Police in the southern city of Guiyang were tasked with locating reporter John Sudworth using only an image of him and their massive network of surveillance cameras with sophisticated facial recognition technology. It took them a mere 7 minutes to complete the task in a city of more than 4 million. Spoooooky.

While China already has some 170 million CCTV cameras, it’s looking to install another 400 million or so in the next three years. These cameras will be able to match your ID card with your face and your face with your car, tracking your movements back one week, recording all of the people that you came into contact with. The network is targeted at not only preventing crime, but predicting it before it happens.

Of course, this kind of Minority Report-style surveillance network would seem to raise some rather big ethical questions — though one Guiyang policewoman didn’t think so.
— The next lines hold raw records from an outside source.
Surrogate-model predictions for materials that may not exist:

We ran ML-r²SCAN on GeNb2Ni3 (space group P6_3/mmc, hexagonal) and found that its plasma frequency is 2.94 eV.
Machine-learning estimates:

Y3ScO6 (No. 206), substitutional F on the O site, in the growth that favours it most by ML-r2SCAN with HSE06 band edges (remark: further charges may be stable) -> formation energy with Fermi level in mid gap -1.61 eV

KGdS₄ (P4/nbm); ML-r2SCAN+rVV10; conduction-band effective mass: 0.81 m_e
Tl2Sr3I8 (C2/m); ML-r2SCAN+rVV10; conduction-band effective mass: 0.72 m_e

Values estimated by a neural network for known or invented materials (not first-principles results)

With ML-r²SCAN with HSE06 band edges, we obtain for the interface between trinickel boride and germanium(001) (remark: this method failed a lab check) an electron barrier height of 0.58 eV.

With ML-r²SCAN with HSE06 band edges, we obtain for the interface between erbium arsenide and gallium nitride (000-1) (remark: this method failed a lab check; 4f levels left out) an electron barrier height of 0.71 eV.

Calculations on the interface between TiCr2 and InGaP2(110) with ML-r²SCAN with HSE06 band edges (remark: this method failed a lab check) yield an electron barrier height of 0.77 eV.

Calculations on the interface between TaPt2 and In2AsP(001) with ML-r²SCAN with HSE06 band edges (remark: this method failed a lab check) yield an electron barrier height of 0.03 eV.

With ML-r²SCAN with HSE06 band edges, we obtain for the interface between pentavanadium trisilicide and AlGaAs2(110) (remark: this method failed a lab check) an electron barrier height of 0.74 eV.

With ML-r²SCAN with HSE06 band edges, we obtain for FeNi on Si(111) (remark: this method failed a lab check) an electron barrier height of 0.55 eV.

Calculations on the interface between zirconium trialuminide and InAlAs2(001) with ML-r²SCAN with HSE06 band edges (remark: this method failed a lab check) yield an electron barrier height of 0.40 eV.

With ML-r²SCAN with HSE06 band edges, we obtain for the interface between V3Ir and silicon(111) (remark: this method failed a lab check) an electron barrier height of 0.54 eV.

“For ordinary people we will only extract their data when they need our help,” she told the BBC. “When they don’t need our help, we won’t gather their data, and it remains only in our database. We only use it when needed.”

“If you have nothing to hide, you have nothing to fear,” Sudworth says, a quote that has been attributed to Goebbels.

“Yes, that’s true. Citizens don’t need to worry,” she responds.

However, Ji Feng, a Chinese government critic and poet, isn’t so convinced.

“Hi-tech cameras will make security maintenance easier for police,” he said. “And if the police mindset doesn’t change, the surveillance on dissidents may intensify.”

Of course, another big question is why in the world the Guiyang police decided to show off their 1984-esque control room to the BBC. On Twitter, some speculated that Chinese companies were now hoping to export their tech to authoritarian countries around the world, as well as to the United Kingdom.

The BBC report has also been making waves on Chinese social media, though some netizens were not so impressed. “It can arrest a criminal in 7 minutes, but it won’t be able to catch a corrupt official for decades. A better system is more important than better technology,” one Weibo user commented.

“But when you really need the surveillance system, they’ll tell you it’s broken,” added another.